After 16 exhilarating rounds of football we are finally nearing the pointy end of the season. And still, who knows what’s going to happen?
That’s the beauty of 2017, the fact that we’re still unsure how the final eight is going to look come September means there is still something to play for for nearly every team, as opposed to seasons past.
There’s plenty of games to look forward to coming up and still so many matches with an increase in interest with plenty of history suggesting we are still in for even more unpredictability.
Probably the biggest notable fact to come out of these next two rounds is this: The Demons have never beaten the Crows twice in one season. Never.
That, along with another mouth-watering Geelong-Hawthorn match-up, is just one game among many that has an added element of interest surrounding it. I’m just going to let the past tell you the rest.
What is history alone telling us about the next fortnight?
Power strike again
They’re sitting fourth and a plethora of people are adamant that they are barely even a top-eight side, but the Power have the second-largest percentage in the competition and are now one of the most dangerous teams going around. Two wins in the next two weeks could really set the Power up for a well-earned top-four berth, and lucky for them the stats are backing it in. Their Round 17 opponent, North Melbourne, haven’t beaten Port Adelaide away from home since 2011. The Kangaroos have also never won a match at Adelaide Oval before. The next one looks a little bit less convincing but, again, stats don’t lie. The Power have beaten the Demons in seven of the past eight encounters between the two sides. The one Melbourne win was in fact last season, but the last time the teams met at the MCG (2013), the Power were victorious by a whopping 79 points.
Two draws in a row. It’s safe to say the Giants are going to be keen to make amends. In the end, it’s the wins that get you to the top of the ladder, not the draws, and unfortunately for Sydney they will be facing the side they have lost to three times in a row in a different manner. One of the scariest prospects in terms of team potential, you don’t want to play the Giants when they have a point to prove. GWS’s average winning margin in their past three wins against the Swans has been 40 points, and in the 12 games in total that these teams have met, the average margin sits at 54 points.
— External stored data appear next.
the fcc Cu(111) / 3 atomic planes of N-terminated rock-salt TiN(111) / hcp Ru(0001) junction, listed from the bottom up, matched at 13:9:12 surface cells, strained by up to 2.5%, each crystal's close-packed rows turned from the last one's by 14° then 30° / r²SCAN (remark: an idealized interface) / electrons lost per unit area by the lower Cu (Bader analysis, negative if gained): 4.4 e/nm² / net Bader charge per unit area of the TiN: -10.4 e/nm² / upper ruthenium net Bader charge per unit area: 6.0 e/nm²
gas-phase dissociative ionization e⁻ + AlH(NHMe) → AlH + NHMe⁺ (rearranged) + 2 e⁻ / B2GP-PLYP-D3(BJ)//ωB97X-D3(BJ) (remark: not checked against measurements) / thermodynamic energy threshold E_thr at 0 K: 8.76 eV
gaseous NbH3⁻, anion of: niobium trihydride / ωB97M-V//ωB97X-D3(BJ) / ground state multiplicity M: 4
O vacancy near the interface of La-doped HfO2/SiO2 on Si(001), 1.8 Å into the amorphous HfO2 from interface 2, the first interface of SiO2 with HfO2, total charge +1, reaction: H in the O vacancy → the vacancy + H on a nearby anion / r²SCAN + transition-state theory with a kT/h prefactor (remark: one path at one site in one model; the products have a lower arrangement; not checked against measurements) / log10 of the backward rate constant in s⁻¹, including ZPE correction, at 125 °C: 5.3 / log10 of the backward rate constant in s⁻¹, including ZPE correction, at 400 °C: 8.6
Mo(110) slab with a p(2×1) array of O adatoms in threefold-coordinated hollows (½ monolayer), surface Mo atom (bonded to O and 10 Mo, and to C of the adsorbate; 0.9 Å below the adsorbate-free surface's top heavy atom) beside intact adsorbed 1,3-dimethylimidazol-2-ylidene, coverage 0.89 per nm² / r²SCAN ΔSCF on r²SCAN+rVV10 geometries (remark: its lab check passed, but had no case like this) / molybdenum 3d5/2 electron binding energy below the Fermi level after calibration against a single experimental peak: 228.11 eV / Mo 3d5/2 binding energy shift relative to the substrate peak: 0.21 eV / Mo 3d5/2 initial-state shift vs. the substrate line: 0.38 eV / relaxation contribution to the Mo 3d5/2 chemical shift with respect to the substrate peak: -0.17 eV
Ir–O bond cleavage on electron attachment to gas-phase IrO giving O⁻ and neutral Ir / r²SCAN-D4//ωB97X-D3(BJ) (remark: not checked against measurements; includes a large, rough spin-orbit shift; a ground state's spin is unsure) / thermodynamic energy threshold E_thr at 0 K: 3.45 eV
CuAl2 (I4/mcm), O trapped at a vacancy of Al / RPBE on rescaled r²SCAN geometries (remark: not checked against measurements) / log₁₀ c_v for 50% O trapping at 100 °C (c_v in vacancies per host atom): -5.7 / log₁₀ c_v for 50% O trapping at 400 °C (c_v in vacancies per host atom): -3.5 / log₁₀ c_v for 50% O trapping at 800 °C (c_v in vacancies per host atom): -2.5
wurtzite AlN (P63mc), V on Al's site, charge +2, no free-carrier scattering, 1e20 defects/cm³ / HSE06 (partly with r²SCAN force constants) + T-matrix and Boltzmann transport (remark: the same calculation in r2SCAN missed its lab check on dopants that give free carriers; the defect's scattering is probably a little low) / mean inverse phonon lifetime at 2 THz from defect-induced force-constant changes alone: 0.15 ns⁻¹ / mean inverse phonon lifetime at 3 THz from defect-induced force-constant changes alone: 0.72 ns⁻¹ / mean inverse phonon lifetime at 4 THz from defect-induced force-constant changes alone: 2.2 ns⁻¹ / mean inverse phonon lifetime at 6 THz from defect-induced force-constant changes alone: 11 ns⁻¹ / mean inverse phonon lifetime at 8 THz from defect-induced force-constant changes alone: 44 ns⁻¹ / mean inverse phonon lifetime at 12 THz from defect-induced force-constant changes alone: 90 ns⁻¹
gaseous NbCl4(NHMe), name: tetrachloro(methylamido)niobium / binary-encounter-Bethe (BEB) theory on Hartree-Fock orbitals with an ωB97M-V threshold (remark: not checked against measurements; Hartree-Fock's electronic state may differ from DFT's) / Maxwell-averaged electron ionisation rate coefficient ⟨σv⟩ at T_e = 2 eV: 3e-16 m³/s / Maxwell-averaged electron ionisation rate coefficient ⟨σv⟩ at T_e = 3 eV: 3e-15 m³/s / Maxwell-averaged electron ionisation rate coefficient ⟨σv⟩ at T_e = 5 eV: 2.3e-14 m³/s / Maxwell-averaged electron ionisation rate coefficient ⟨σv⟩ at T_e = 10 eV: 1.3e-13 m³/s
excess Cu atom in non-crystalline Hf₂Si₂O₅N₂, charge +1, mean over cells / r²SCAN (remark: not checked against measurements; a learned potential made the glass) / migration barrier over 10 Å from the lowest-energy site: 1.61 eV
low-density amorphous InGaZnO₄ (mass density 4.75 g/cm³) containing an O_i defect, charge -2, as an oxide ion, with O bonded to Ga at 1.91 Å, In at 2.17 Å, In at 2.21 Å, Zn at 2.34 Å / r²SCAN (remark: a learned potential made the glass) / ω_max of the defect (harmonic, host fixed): 581 cm-1 / AIM charge q(O) of that atom: -1.34 e
Si(100)-(2×1), with one OH and one H on each dimer, and every OH on the same side of the row, reaction O-[C3H9Si]* + MoO2Cl2 → O-MoOCl2(O[C3H9Si])* at a full inhibitor layer of (dimethylamino)trimethylsilane (bound by SiMe3(NMe2) + H* → SiC3H9* + C2H7N; 3.4 per nm²), less one molecule per cell,, 1.18 nm² cell, gas at 10 Pa / transition-state theory on optB88-vdW//r²SCAN+rVV10 (remark: not checked against measurements; the product can fall back, so it assumes a further step that takes 1 s; with estimated vibrations) / log10 of the net turnover frequency in s⁻¹ at 250 °C, neglecting competing reactions: -7.3 / log10 of the net turnover frequency in s⁻¹ at 400 °C, neglecting competing reactions: -8.4 / log10 of the net turnover frequency in s⁻¹ at 550 °C, neglecting competing reactions: -9.4
the aqueous cleavage of the Si-O bond of Si(OSiH3)2F-OSiH3 (a cluster model of SiO2) by water (helped by H3PO4), 3 further explicit waters, etchant at 1 mol/L, associative path / LC-ωPBE-D3(BJ)/SMD//B3LYP-D4 (remark: this method missed its lab check; the change with temperature is unreliable) / log10 of the reaction rate per bond in 1/s from the Eyring equation at 80 °C with 1 M etchant: 2.0 / log10 of the reaction rate per bond in 1/s from the Eyring equation at 160 °C with 1 M etchant: 2.0
beta-Si3N4 (P63/m), Ge on Si's site next to Si on N's site, charge +3, Cs symmetry, local vibrational mode: the 3rd highest of 4, mostly of atoms other than the defect's Si, in a phonon gap / r²SCAN (remark: its lab check passed, but had no case like this; may lie within the host's longitudinal optical band) / harmonic wavenumber ν̃: 765 cm-1
4H-silicon carbide, interstitial W, 4H polytype, charge 0, atom: C with 4 Si at 1.87 to 2.02 Å and 1 W at 2.33 Å, 2.3 Å from the defect / HSE06 ΔSCF on r²SCAN geometries (remark: such values missed their lab check) / ΔE_B(C 1s) relative to the same site in the perfect lattice: 0.46 eV / C 1s core-level binding energy shift relative to the average over C sites in the perfect crystal: 0.48 eV
rearranged clean β-Ga₂O₃(010) following O → 2 Br substitution at 5.1 sites/nm², reaction O(surface) + Br2(g) → 2 Br(surface) + 1/2 O2(g), 1.37 nm² cell / r²SCAN+rVV10 (remark: not checked against measurements; a rebuilt layer, which a real surface needn't reach) / ΔE_r averaged over coverage from 0 to this value: -0.60 eV
isolated neutral C–Bi diatomic system, lowest electronic state found, relative to the separate atoms / scalar-relativistic LDA (remark: not checked against measurements) / E_int at R = 0.2 Å: 7891.5 eV / E_int at R = 0.25 Å: 4925.5 eV / E_int at R = 0.3 Å: 3228.8 eV / E_int at R = 0.35 Å: 2189.5 eV / E_int at R = 0.4 Å: 1539.8 eV / E_int at R = 0.45 Å: 1115.8 eV
freestanding (111)-oriented ZrO₂ thin film 3 cation layers thick, cut from the ferroelectric orthorhombic Pca2_1 phase, polar axis c, with 4 × (O replaced by 2 F) on each face per 46 Å² cell / one-shot HSE06 on r²SCAN+rVV10 orbitals and geometries (remark: not checked against measurements; includes the effect of the field from its faces' net charge; it may have no barrier to the lower form; only metastable) / area-normalized excess energy ΔE/2A (average of both faces, relative to the crystal and free HF and H₂O at 0 K): -0.892 J/m² / formation energy relative to bulk monoclinic P21/c and gas-phase HF and H₂O at 0 K: -362.0 meV per cation / oxygen-to-fluorine substitution energy of the bare film per O replaced by 2 F (reactant HF, byproduct H₂O, negative if favorable): -1.488 eV
rutile tin dioxide, Nb replacing Sn / HSE (remark: a further charge may be stable; this method missed its lab check) / highest stable defect charge state: 1 e / lower end of the stable charge-state range: 0.00 e
clean Ru(0001) surface, reaction RuCpEt(CO)2 → C9H9O2Ru* + H* (by C-H scission; RuCpEt(CO)2 = dicarbonyl(cyclopentadienyl)(ethyl)ruthenium) at a full inhibitor layer of butanethiol (bound by BuSH → C4H9S* + ½ H2; 5.7 per nm²), 1.57 nm² cell, gas at 10 Pa / transition-state theory on optB88-vdW//r²SCAN+rVV10 (remark: not checked against measurements; from a constrained structure, not a true saddle; the final products' energy is unknown; the inhibitors move aside, over an unknown barrier; with estimated vibrations) / log10 of the net turnover frequency in s⁻¹ at 150 °C, neglecting competing reactions: -61.6 / log10 of the net turnover frequency in s⁻¹ at 250 °C, neglecting competing reactions: -50.4 / log10 of the net turnover frequency in s⁻¹ at 350 °C, neglecting competing reactions: -42.8
appearance of Lu⁺ from gas-phase LuF under electron impact (co-products: F + 2 e⁻) / PBE0-D3(BJ)//ωB97X-D3(BJ) (remark: not checked against measurements) / thermodynamic energy threshold E_thr at 0 K: 12.70 eV
layer of F(ads) on (Mo,N)-terminated β-Mo₂N(001), 1.08 nm² cell / rev-vdW-DF2 (remark: the surface itself rearranges; may be far too high, as forms that rebuild the surface were set aside) / work function of the adsorbate-covered surface at 22.2 per nm²: 7.40 eV / mean atoms-in-molecules (Bader) net charge per adsorbate at 22.2 per square nanometre: -0.55 e
monoclinic hafnium oxide, Ti replacing Hf, neutral, averaged over directions / r²SCAN + T-matrix and Boltzmann transport (remark: this method missed its lab check; the host's anharmonic force constants fit less well than usual) / critical defect density n_c for a 10% loss of lattice thermal conductivity (LTC) at 300 K: 1.6e+20 cm⁻³
AlH(CH₃)₂* dissociation to Al(CH₃)₂* + H* on the (110) face of the γ phase of TiAl, Al-terminated / RPBE//rev-vdW-DF2 (remark: further bonds break past the saddle) / E_TS − E_IS, with the adsorbed reactant as initial state: 0.04 eV / TS energy vs. gas-phase reactant: -0.81 eV
first transition state in the aqueous cleavage of the Hf-O bond of Hf(OH)3-OTi(OH)3 (a cluster model of doped or mixed HfO2) by H2O2 (keeping its O-O bond), 3 further explicit waters, etchant at 1 mol/L, a path on which the metal first binds the new group; at this point: Hf-O forms and 2 H transfers / B3LYP-D4/C-PCM / d(Hf–O) for the bond to the leaving group: 2.058 Å / unsigned wavenumber of the imaginary mode: 616 cm-1
amorphous Al2O3 with 7.2 F per nm², Cl atom (bonded to Si, and to Al of the surface) of intact adsorbed SiMe3Cl, coverage 0.90 per nm² / PBEsol ΔSCF on r²SCAN+rVV10 geometries (remark: not checked against measurements; one small patch, and a learned potential made the glass; the surface is metastable, as it has a lower form) / Cl 2p3/2 BE shift (ref. Si-bonded Cl in TMCS gas): 1.10 eV
ZrO₂ (polar orthorhombic, Pca2_1) co-doped with Al on 12.5% and Ge on 6.25% of cation sites, with charge-compensating vacancies on 3.12% of the O sublattice, stress-free, one quasi-random Zr26Al4Ge2O62 cell / DFT-LDA (remark: not checked against measurements; the polar phase is strongly distorted; uncertain, as one strain is very soft) / Hill bulk modulus, B_H: 167 GPa / shear modulus (Voigt–Reuss–Hill average): 62 GPa
isolated neutral He–Ca diatomic system, lowest electronic state found, relative to the separate atoms / scalar-relativistic LDA (remark: not checked against measurements) / E_int at R = 0.25 Å: 678.9 eV / E_int at R = 0.3 Å: 470.4 eV / E_int at R = 0.35 Å: 333.2 eV / E_int at R = 0.4 Å: 240.6 eV / E_int at R = 0.45 Å: 177.2 eV / E_int at R = 0.5 Å: 133.3 eV
1L-SnSe in the SnS-type phase, at +2% strain along the armchair axis with the other axis held, in a form with the polar displacement turned along the zigzag axis, on the polar form's lattice / GGA-PBEsol (remark: not checked against measurements) / E − E_polar: 3.42 meV per 4-atom cell
the gas-phase reaction AlMe2(NHtBu) → AlMe2 + NHtBu / a collision-limit estimate on r²SCAN-D4//PBE0-D3(BJ) (remark: not checked against measurements) / maximum possible log10 k∞ at 200 °C, k∞ in s⁻¹: -24.3 / maximum possible log10 k∞ at 300 °C, k∞ in s⁻¹: -16.6 / maximum possible log10 k∞ at 400 °C, k∞ in s⁻¹: -11.1
elementary step CHCHCH* → CHCHC* + H* on the Ni-terminated (100) surface of δ-Ni₂Si (axes b < a < c) / rev-vdW-DF2 / length of the breaking C-H bond in the transition state: 1.74 Å / modulus of the imaginary harmonic frequency of the transition structure on a rigid slab: 608 cm-1 / net Bader charge on the adsorbate in the activated complex: -1.29 e / ZPE(TS) − ZPE(reactant state): -0.15 eV
gaseous triethylgallium (GaEt3), Ga atom (bonded to 3 C), isolated molecule / HSE06 ΔSCF on r²SCAN+rVV10 geometries (remark: its lab check passed, but lacked some of these elements) / Ga 2p3/2 binding energy shift relative to Ga bonded to 3 C in gas-phase trimethylgallium: -0.39 eV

Another nail-biting AFL game? Probably not in this one.
Is Don. Is not good
It’s been highly-publicised that the Bombers have quite a reasonable draw to finish off the home-and-away season. But just as one makes the brave suggestion that the Bombers will make the top-eight this season, history will always be there to correct you. On paper, the Bombers should probably win enough games from here, but it’s games against teams around them on the ladder (St Kilda) that will define Essendon’s season. Friday night’s match at Etihad Stadium is one of the games of the round with two ultra-attacking teams going head-to-head on a proven fast Etihad track. The Saints have actually won four of their past five matches against the Bombers, including an average winning margin of 55.6 points in their last three wins against them.
It gets worse.
North Melbourne are 17th, but don’t let that fool you, Essendon. The Kangaroos have always matched up well against the Bombers and in 14 of their past 18 encounters since 2002, the result has gone the Kangas’ way.
The Western Bulldogs have underwhelmed so far this season but it has been far from a disgrace. They are still in contention for the finals but the wins need to start coming. It starts against the Blues this Sunday, but it’s going to be far from a certainty. Carlton have been one of those sides teams will go in against confidently at their own peril, with their nothing-to-lose game style proving wonders despite its 5-10 record. The Dogs have only ever won twice consecutively against the Blues two times since 1985. In fact, the two teams have only faced each other at the MCG four times in their history, with the Blues winning the last three of those (1995, 1996, 2007). The Blues are a big chance here and this little fun fact proves that. The Dogs right now are vulnerable.
Cats have top-two in sight
Geelong has continued to prove their critics wrong this season with consistent performances week after week regardless of personnel. Are they one of the two best sides in the league? Some would suggest not, but this up-coming fortnight gives Chris Scott a massive opportunity to leap-frog the current ladder-leaders. The Cats have won their past five matches against the Crows and we’ve seen over the past couple of seasons that they match up better against Adelaide than any other team in the competition. Add to that their well-known obvious good record against the Hawks and all of a sudden they are going to be hard to beat in September, especially if they qualify for a home final and get Simonds Stadium.
Other notable streaks to look out for in the next two rounds:
– Tigers have only lost to Lions once since 2005 (14 of past 16, draw in 2007).
– Eagles have won four in a row against the Dockers.
– Swans won nine of past 10 against Saints – dating back to 2011. Average winning margin in past five – 69.4 points.
– Lions have won four of past five against Blues.